- [WHAT NEEDS TO BE DONE]:
Where does the word "effective" appear in the entries below? Copy each line that holds it.

—————

Computed values

| Compound | Symmetry | Theory | Remark | Result |
|---|---|---|---|---|
| LiICl2 | P63/mmc, no. 194 | DFT-HSE06 | - | calculated band gap 2.10 eV |
| ScCoTiSi2 | C2/m, no. 12 | PET-OMat-S (machine-learned potential) | without LO-TO splitting | highest zone-center phonon frequency 435 cm⁻¹ |
| AlB3N2As2 | Pmm2, no. 25 | rev-vdW-DF2 | - | volume 14.3 Å³ per atom |
| Pt5NiSnSi2 | I-4m2, no. 119 | PET-OMat-S (machine-learned potential) | - | lowest optical phonon at the zone centre (negative if imaginary) 50.54 cm⁻¹ |
| PbFCl-type NdSF | - | LDA (VWN) | - | largest spin moment on one atom 3.066 μB |
| Fe4CoMn3B4 | Amm2, no. 38 | DFT-r2SCAN | - | density of states within about 0.4 eV of the Fermi level 0.549 states/eV per atom; spin polarisation near the Fermi level -22.26 %; largest spin moment on one atom 2.926 μB |
| CuCd2GaS4 | I-42m, no. 121 | DFT-HSE06 | - | volume 22.2 Å³ per atom |
| iodine(V) fluoride | Cmc21, no. 36 | HSE06+D3 | - | calculated smallest direct gap 6.640 eV |
| Y2ScGaN4 | Pmmm, no. 47 | EV93 | - | mean electron effective mass 0.22 electron masses |
| Au2Cr2O7 | C2/m, no. 12 | DFT-PBEsol | doubtful: the gap is so narrow that the bands may be crossed or inverted | calculated smallest direct gap 0.199 eV |
| Hf5Ru | P4/mmm, no. 123 | DFT-r2SCAN | - | volume 20.4 Å³ per atom |
| HfAgZn2 | Fm-3m, no. 225 | DFT-PBEsol | - | elastic constant C44 64.04 GPa; Poisson's ratio (Hill average) 0.349; longitudinal speed of sound in a polycrystal 4.053 km/s; transverse speed of sound in a polycrystal 1.952 km/s; elastic Debye temperature 259.3 K |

DFT results

r²SCAN+rVV10 run on C₇H₄FeN₃O₂S₂ (P1̄, triclinic) finished: magnetic moment per atom = 0.0 μB per atom
r²SCAN+U run on CsZnMnF₆ (Imma, orthorhombic) finished: magnetic moment per atom = 0.0 μB per atom
DFT (r2SCAN) run on Cu₁₀ZnFe₄Sn₅S₂₀ (I4̄2m, tetragonal) finished: magnetic moment per atom = 0.0 μB per atom
r²SCAN+U run on Ba₂MnSi₂O₇Cl (P4bm, tetragonal) finished: magnetic moment per atom = 0.0 μB per atom
r²SCAN+rVV10 run on Ba₆P₂SBr₂ (C2/m, monoclinic) finished: magnetic moment per atom = 0.1 μB per atom
r²SCAN+rVV10 run on NaPuTeSe (R3m, rhombohedral) finished: magnetic moment per atom = 1.2 μB per atom
r²SCAN+U run on MnInCr₂O₆ (P1, triclinic) finished: magnetic moment per atom = 0.0 μB per atom
DFT (r2SCAN) run on ScMg (P4/nmm, tetragonal) finished: magnetic moment per atom = 0.2 μB per atom
DFT (r2SCAN) run on NiTiVS₄ (Imma, orthorhombic) finished: magnetic moment per atom = 0.1 μB per atom
r²SCAN+rVV10 run on Li₂Tl₂USe₄ (C2/m, monoclinic) finished: magnetic moment per atom = 0.2 μB per atom
r²SCAN+U+rVV10 run on Hg₃MoTe₂F₆ (C2/m, monoclinic) finished: magnetic moment per atom = 0.2 μB per atom
r²SCAN+U run on PbMgCoF₆ (P3̄1c, trigonal) finished: magnetic moment per atom = 0.3 μB per atom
Computed values

Compound, Symmetry, Case, Functional, net magnetization [Bohr magnetons per atom], observed
Cd1 Cs4 F12 Ni3, #166, -, WC, 0.30, -
S4 Sn1 V1, #10, +3% biaxial strain in the (100) plane, PBE+D3(BJ), 0.14, -
Ba2 O8 V3 Y1, #65, -, PBE+U, 0.43, -
FePb2TaS6, Fm-3m, -, DFT-r2SCAN, 0.50, -
AlB2-type holmium diboride, -, +1% biaxial strain in the (0001) plane, WC, 1.27, "HoB2 (P6/mmm): net moment 3 μB/atom (in a field of 5 T, at 2 K, by magnetisation, on a single crystal)"
Ba3 C2 O12 V3, #189, -, PBE+U, 0.25, -
Br2 Co1 Cr1 S2, -, freestanding sheet, DFT-PBE, 0.49, -
NiAs-type chromium monotelluride, -, spins ferromagnetic, PW91, 1.79, "CrTe (B8_1 (NiAs type), P63/mmc): saturation moment per atom 1.23 μB (given as 2S)"
C1 Cr1 N1 Ti1, #8, +1% biaxial strain in the (001) plane, DFT-PBEsol, 0.00, -
bismuth manganite (BiMnO₃), #99, -, DFT (LDA), 0.79, "BiMnO3 (phase not stated): saturation moment per atom 0.72 μB (bulk, low temperature, per perovskite unit cell)"
Fe3 Ni1 Pd1 Pt1, #38, +1.6% uniaxial strain along [100], DFT-PBE, 1.67, -
As2 Mn1 V1, #164, -, DFT-PBE, 0.87, -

First-principles data

| formula | symmetry | system | method | computed energy gap [eV] | lab value |
|---|---|---|---|---|---|
| Cu2Sc2Ba3O5S2 | I4/mmm | -0.75% axial strain in the [001] direction | GW (G0W0@HSE06) | 3.27 | unstrained Cu2Sc2Ba3O5S2 (I4/mmm): band gap = 3.27 eV (powder, diffuse reflectance) |
| CdZn2BeS4 | P-42m | - | HSEsol | 3.19 | - |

Simulation summary

r2SCAN + transition-state theory with a kT/h prefactor gives a Si dangling bond back-bonded to three Si atoms near the SiO2/Si(001) interface (model 3) (0.8 Å into the Si from interface 2, total charge +1, reaction: Si-H + H on an anion → bare Si + H2) (remark: one path at one site in one model; the H2 is bound to the site; the same calculation in HSE06 missed its lab check) a log10 of the ZPE-corrected reverse rate constant in s⁻¹ at 125 °C of 10.3 and a log10 of the ZPE-corrected reverse rate constant in s⁻¹ at 400 °C of 11.6.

Computed values

[r²SCAN] AgRhF6 (P-1): me* at 28° from c = 1.4 m_e, me* at 28° from a = 2.7 m_e, electron effective mass at 11° from the normal to the ac plane = 9.5 m_e
[r2SCAN+rVV10] Li2(O2)Br2 (C2/m): me*[100] = 6.3 m_e, electron effective mass along b = 18 m_e
[r2SCAN+U] grattarolaite (Fe3O3(PO4)): me* (∥ ab) = 26 m_e, me* along c = 26 m_e
[r2SCAN+rVV10] C12H24CdCl6N4O2 (P-1): electron effective mass me* (2° off the b-axis) = 26 m_e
Calculated properties

| Compound | Symmetry | Theory | V/N [Å^3/atom] |
|---|---|---|---|
| Hg3RbNa2BiAs | #156 | WC | 28 |
| SnGe5C2 | #25 | GFN1-xTB (tight binding) | 19 |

{"compound": "clean TiN(100)", "system": "reaction HfCl4 → HfCl3* + Cl* at a full inhibitor layer of acetylacetone (enol) (bound by Hacac → C5H7O2* + ½ H2; 3.4 per nm²), less one molecule per cell,, 1.78 nm² of surface per supercell", "method": "r²SCAN+rVV10", "QTAIM charge of the reacting Ti atom at the transition state [e]": 1.88, "QTAIM charge of the reacting N atom at the transition state [e]": -1.85, "QTAIM charge of the reacting Hf atom at the transition state [e]": 2.50, "QTAIM charge of the reacting Cl atom at the transition state [e]": -0.74}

—————

- [OUTPUT FOR THIS EXERCISE]:
| Y2ScGaN4 | Pmmm, no. 47 | EV93 | - | mean electron effective mass 0.22 electron masses |
[r²SCAN] AgRhF6 (P-1): me* at 28° from c = 1.4 m_e, me* at 28° from a = 2.7 m_e, electron effective mass at 11° from the normal to the ac plane = 9.5 m_e
[r2SCAN+rVV10] Li2(O2)Br2 (C2/m): me*[100] = 6.3 m_e, electron effective mass along b = 18 m_e
[r2SCAN+rVV10] C12H24CdCl6N4O2 (P-1): electron effective mass me* (2° off the b-axis) = 26 m_e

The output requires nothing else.